Anonymous Monk has asked for the wisdom of the Perl Monks concerning the following question:

Dear Monks,

My searches have resulted in information that is not only over my head, but confusing as well. What I would like to do is read a text file that may contain non UTF-8 characters in it, and convert those characters to their proper UTF-8 counterparts, then print out the entire converted file.

Any suggestions where to start or should I abandon this idea altogether?

Replies are listed 'Best First'.
Re: UTF-8
by fokat (Deacon) on Aug 26, 2005 at 18:56 UTC

    Anonymous,

    It might make more sense to use iconv, a command created to do exactly what you want. Likely, simply invoking it at your shell will accomplish what you need, after setting the proper parameters.

    Text::Iconv would let you access that functionality from Perl.

    Take a look here and see if this tool does what you need. If you need further help, please update your question with more details and/or code you've tried.

    Best regards

    -lem, but some call me fokat

Re: UTF-8
by halley (Prior) on Aug 26, 2005 at 21:20 UTC
    may contain non-UTF-8 characters

    Well, the first question to answer would be whether or not you knew what encoding those characters represent? If you don't know the original encoding, it will be hard (or trial and error) to get them converted reliably to the UTF-8 encoding.
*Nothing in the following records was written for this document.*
DFT results

| formula | space group | system | functional | remark | result | expt. |
|---|---|---|---|---|---|---|
| tetragonal Fe2CoPd intermetallic | P4/mmm, no. 123 | on the lattice of Fe2CoNi | DFT-LDA | doubtful | spin polarization ratio near the Fermi energy -0.97 % | - |
| tetragonal ordered Zr0.5Ti0.5Cu | P4mm, no. 99 | - | DFT (PBEsol) | - | spin polarization ratio near the Fermi energy -0.24 %; largest atomic spin magnetic moment 0.687 μB | - |
| Sr2RuSnO6 | P4/mmm | at 2 GPa | DFT (PBE) | not the ground state; doubtful | spin polarization ratio near the Fermi energy -21.46 %; largest atomic spin magnetic moment 1.273 μB | - |
| trigonal CoPdMn intermetallic | P-3m1, no. 164 | - | DFT (PBEsol) | not the ground state | spin polarization ratio near the Fermi energy 7.14 % | - |
| tetragonal strontium hafnium ruthenium oxide (Sr3HfRuO7) | I4mm, no. 107 | +0.8% biaxial strain in the (001) plane | DFT (PBE) | - | spin polarization ratio near the Fermi energy -51.86 %; largest atomic spin magnetic moment 1.512 μB; average in-plane stress (tensile positive) 2.066 GPa | - |
| trigonal tantalum tungsten chromium nitride (TaWCrN3) | P3m1, no. 156 | - | WC | doubtful: the result may owe much to the strain of another method's geometry | spin polarization ratio near the Fermi energy 81.72 %; largest atomic spin magnetic moment 1.725 μB | - |
| monoclinic chromium telluride (Cr5Te8) | C2/m, no. 12 | +2% biaxial strain in the (001) plane | DFT-LDA | - | spin polarization ratio near the Fermi energy 18.06 %; largest atomic spin magnetic moment 2.644 μB; strain-induced change in total energy 5.903 meV atom⁻¹; average in-plane stress (tensile positive) 2.056 GPa | - |
| fcc cobalt | - | spins ferromagnetic | DFT (PBEsol) | - | spin polarization ratio near the Fermi energy -68.47 %; largest atomic spin magnetic moment 1.734 μB | Co (cubic close-packed (fcc), nanocrystalline, Fm-3m): ordered moment = 1.8 μB (film, 21.6 nm, for Co, 300 K, SQUID magnetometry) |
| hexagonal CeGa2 intermetallic | P6/mmm, no. 191 | - | DFT (PBEsol) | - | spin polarization ratio near the Fermi energy 64.08 %; largest atomic spin magnetic moment 0.389 μB | - |
| MnFe2CoPt2 | P2/m | - | DFT (PBE) | - | spin polarization ratio near the Fermi energy -50.53 % | - |
| Bi2RuAlO6 | P4/mmm | - | DFT (PBE) | doubtful | spin polarization ratio near the Fermi energy -8.04 %; largest atomic spin magnetic moment 0.510 μB | - |
| Sc2MoN2O2 | P-6m2 | on the lattice of Y2MoN2O2 | DFT (PBEsol) | doubtful | spin polarization ratio near the Fermi energy -9.98 % | - |
| vanadium disulfide (VS2) | - | 2D slab | DFT (PBEsol) | - | spin polarization ratio near the Fermi energy -9.90 %; largest atomic spin magnetic moment 0.685 μB | - |
| tetragonal molybdenum vanadium nitride (MoVN2) | P4/mmm, no. 123 | on the lattice of ZrVN2 | WC | doubtful | spin polarization ratio near the Fermi energy 18.31 %; largest atomic spin magnetic moment 0.993 μB | - |
| trigonal TiSi2C2Sn | P3m1, no. 156 | at 2 GPa | DFT (PBEsol) | doubtful | spin polarization ratio near the Fermi energy 32.81 % | - |
| EuSnN2 | P3m1 | +1.6% biaxial strain in the (0001) plane, other dimensions held | DFT (PBE) | doubtful | spin polarization ratio near the Fermi energy 88.66 % | - |
| CaCu5-type lanthanum pentanickel | P6/mmm, no. 191 | +1.5% biaxial strain in the (11-20) plane | DFT (PBEsol) | - | spin polarization ratio near the Fermi energy -26.85 %; largest atomic spin magnetic moment 0.323 μB; strain-induced change in total energy 4.313 meV atom⁻¹; average in-plane stress (tensile positive) 3.513 GPa | - |
| spinel V3O4 | - | - | DFT (PBE) | not the ground state | spin polarization ratio near the Fermi energy 30.16 %; largest atomic spin magnetic moment 1.477 μB | - |
| vanadium tin sulfide (VSnS4) | - | 2D slab | DFT (PBEsol) | doubtful | spin polarization ratio near the Fermi energy 61.30 %; largest atomic spin magnetic moment 0.753 μB | - |
| tetragonal Ba2Mn3As2O2 | I-4m2, no. 119 | - | DFT (PBEsol) | doubtful | spin polarization ratio near the Fermi energy -40.60 % | - |
| magnetite (ferroferric oxide) | Fd-3m, no. 227 | - | r2SCAN meta-GGA | doubtful: the average over energy may be far from the value at the Fermi level itself, and can even change the other way | spin polarization ratio near the Fermi energy -79.02 % | - |
| NiCrS2Br2 | - | sheet | DFT (PBEsol) | doubtful | spin polarization ratio near the Fermi energy -39.01 % | - |
| tetragonal erbium niobate (ErNbO4) | I-4m2, no. 119 | -1% biaxial strain in the (001) plane | DFT (PBEsol) | - | spin polarization ratio near the Fermi energy -100 %; largest atomic spin magnetic moment 2.854 μB; strain-induced change in total energy 2.289 meV atom⁻¹; average in-plane stress (tensile positive) -2.620 GPa | - |
| Cu2CdSnO4 | P-3m1 | - | DFT (PBEsol) | - | spin polarization ratio near the Fermi energy -35.12 %; largest atomic spin magnetic moment 0.176 μB | - |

    Also see: FMTYEWTK about Characters vs Bytes

    --
    [ e d @ h a l l e y . c c ]

Re: UTF-8
by mpolo (Chaplain) on Aug 27, 2005 at 20:15 UTC
    As mentioned above, the iconv program will do this. If you're on Linux or some other system with the GNU tools, you're all set. If you're on windows, fret not - It's been ported: Link! You do need to know the original encoding of the file, however. If it is a Western-European type file, chances are that it's encoded in iso-8859-1 or iso-8859-15, which adds the € and a couple of extra accented characters (or in Windows-1252, which is almost the same, but not quite, see Wikipedia for more info). If it's Russian or Vietnamese or Ancient Greek, well the encoding is going to be different, and you'll have to look up the right one.